A gun barrel from the USS Arizona began its westward trek on Tuesday, as it headed from the Navy base at Dahlgren to the state it was named after.

Officials from the state of Arizona, the Navy and local researchers with the Dahlgren History Project gathered at the Naval Support Facility Dahlgren on Tuesday morning to watch the impressive operation.

Researchers saw a cherished piece of history lifted from the ground and American flags billow in the breeze--as if on cue--when the rusted metal gun was loaded safely onto a truck.

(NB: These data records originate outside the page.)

WPd2Ni2 (C2/m)

This crystal was derived from WPt2Ni2 (C2/m) by replacing Pt by Pd.

Method
VASP relaxed the cell in r2SCAN, with PBE PAW potentials (Ni, Pd, W_sv), a 450 eV cutoff, Gaussian smearing of 0.1 eV. That geometry also served for RPA@r2SCAN (VASP). A copy was also relaxed with PBEsol (Quantum ESPRESSO) and the machine-learned potential MACE-MPA-0.

Computing times, on virtual CPUs of a shared AMD EPYC server
Method | k-points | One run
r2SCAN (VASP) | 13×13×9 | not given
PBEsol (Quantum ESPRESSO) | 13×13×9 | 3.3 min on 16 CPUs
OFR2 (VASP) | 13×13×9 | not given
RPA@r2SCAN (VASP) | n/a | not given
MACE-MPA-0 | n/a | under 1 s on 1 CPU
One run is the wall time to compute the 5-atom cell from scratch, at fixed geometry with those k-points, plus any analysis of its bands, orbitals and charges, which differs between methods. The RPA's time for a cell covers about twenty starts of its program, on the primitive cell and several k-meshes, which count as one run.

The properties listed below are for a state with no moment on Ni. The RPA's numerical error is about 5 meV per atom in a crystal with a clear gap and 15 in one without, or at times three times that, so it doesn't resolve smaller differences. Its formation energies count from magnetic elements whose own energies can be 0.1 to 0.2 eV per atom off. The density of states is a broadened average over interpolated bands, and can be 20% or more from the value at the Fermi level itself.

Structure
data_WPd2Ni2
_symmetry_space_group_name_H-M 'C2/m'
_symmetry_Int_Tables_number 12
_cell_length_a 8.289
_cell_length_b 3.657
_cell_length_c 5.983
_cell_angle_alpha 90
_cell_angle_beta 133.15
_cell_angle_gamma 90
loop_
_atom_site_label
_atom_site_fract_x
_atom_site_fract_y
_atom_site_fract_z
Ni1 0.3899 0 0.179
W1 0 0 0
Pd1 0.2019 0 0.6088

Stability
At 0 K, MACE-MPA-0 finds no imaginary vibration in a supercell of 40 atoms.

Properties
Method | Formation energy (eV/atom) | Volume per atom (Å³) | Bulk modulus (GPa) | Density of states at E_F (states/eV per atom)
r2SCAN | −0.016 | 13.23 | n/a | 0.76
PBEsol | −0.081 | 13.01 | n/a | 0.81
RPA@r2SCAN | −0.048 | n/a | n/a | n/a
MACE-MPA-0 | −0.062 | 13.61 | 212 | n/a

It has no band gap in r2SCAN, and the states at the Fermi level are mainly Ni d and Pd d. The force field EAM has no result, as it relaxes the parent to another structure.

Nb6TlIn (P-4m2)

This crystal was derived from Nb3In (Pm-3n) by making a 2 + 2 superlattice of In and Tl (001) planes.

Method
The geometry is from r2SCAN (VASP, 450 eV cutoff) under symmetry constraints. Values from PBEsol (VASP), the machine-learned potential SevenNet-0 and SG4 (VASP) follow a separate relaxation.

Computing times, on virtual CPUs of a shared Intel Xeon server
Method | k-points | One run
r2SCAN (VASP) | 6×6×3 | 3.7 min on 8 CPUs
PBEsol (VASP) | 6×6×3 | 2.4 min on 6 CPUs
SG4 (VASP) | 6×6×3 | 3.2 min on 4 CPUs
SevenNet-0 | n/a | under 1 s on 1 CPU
One run is the wall time to compute the 16-atom cell from scratch, at fixed geometry with those k-points, plus any analysis of its bands, orbitals and charges, which differs between methods.

SG4 is a GGA for solids, built on the semiclassical atom's expansion to fourth order. The density of states is a broadened average over interpolated bands, and can be 20% or more from the value at the Fermi level itself. The k-mesh alone can make changes of about 3% in the density of states, so its trend here is hardly resolved.

Structure
The crystal is tetragonal (P-4m2). Its primitive cell in POSCAR format:
Nb6TlIn
1.0
5.3156 0 0
0 5.3156 0
0 0 10.6197
Nb Tl In
12 2 2
Direct
0.7508 0 0.2513
0.7483 0 0.7487
0.2492 0 0.2513
0.2517 0 0.7487
0.5 0.2508 0.9987
0.5 0.2483 0.5013
0.5 0.7492 0.9987
0.5 0.7517 0.5013
0 0.5 0.375
0 0.5 0.875
0 0.5 0.125
0 0.5 0.625
0 0 0.9998
0.5 0.5 0.2502
0 0 0.5001
0.5 0.5 0.7499

Stability
At 0 K, SevenNet-0 finds no imaginary vibration in a supercell of 64 atoms. In r2SCAN it is unstable against its elements.

Properties
Property | Method and value
Formation energy (eV/atom) | r2SCAN gives 0.043, PBEsol gives 0.062, SevenNet-0 gives 0.112, SG4 gives 0.051
Volume per atom (Å³) | r2SCAN gives 18.75, PBEsol gives 18.26, SevenNet-0 gives 19.14, SG4 gives 18.29
Bulk modulus (GPa) | SevenNet-0 gives 155
Density of states within 0.4 eV of E_F (states/eV per atom) | r2SCAN gives 1.22, PBEsol gives 1.27, SG4 gives 1.28

It has no band gap in r2SCAN, and the states at the Fermi level are mainly Nb d.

"It's really kind of remarkable that this one has survived," said Robin Staton, who retired after 42 years at Dahlgren but still researches the base's history. "In the 1950s, the Navy scrapped 38 of these barrels--they were cut up and melted down."

The Arizona gun faces a much better fate. It will become part of a new World War II memorial in Phoenix, scheduled to be dedicated on Pearl Harbor Day, Dec. 7, 2012.

"Thank you for sharing some of your history with our state," Ken Bennett, Arizona's Secretary of State, told those gathered.

Bennett is the No. 2 state official in Arizona, and he traveled to King George County to watch a crane lift the gun barrel from wooden planks that cradled it for more than 65 years.

"It was important to me, personally, to just be out here and see it," Bennett said.

Workers with Lockwood Brothers Inc. of Hampton, which orchestrated the move, let Bennett ride in the cab of the trailer hauling the gun.

He waved to passers-by as the truck carried the 74-ton load, up and down the hills of U.S. 301, and across State Route 3 to the King George County Landfill.

From there, the gun will be loaded onto a railroad car provided by Waste Management and hauled by train from Sealston to Phoenix.

The 14-inch gun barrel from the Arizona will be on one end of the new World War II memorial, and a 16-inch barrel from the USS Missouri on the other.

The two serve as bookends of the war, Bennett said. They represent the beginning, when the Arizona was sunk at Pearl Harbor, to the ending, when the Japanese surrendered aboard the Missouri battleship.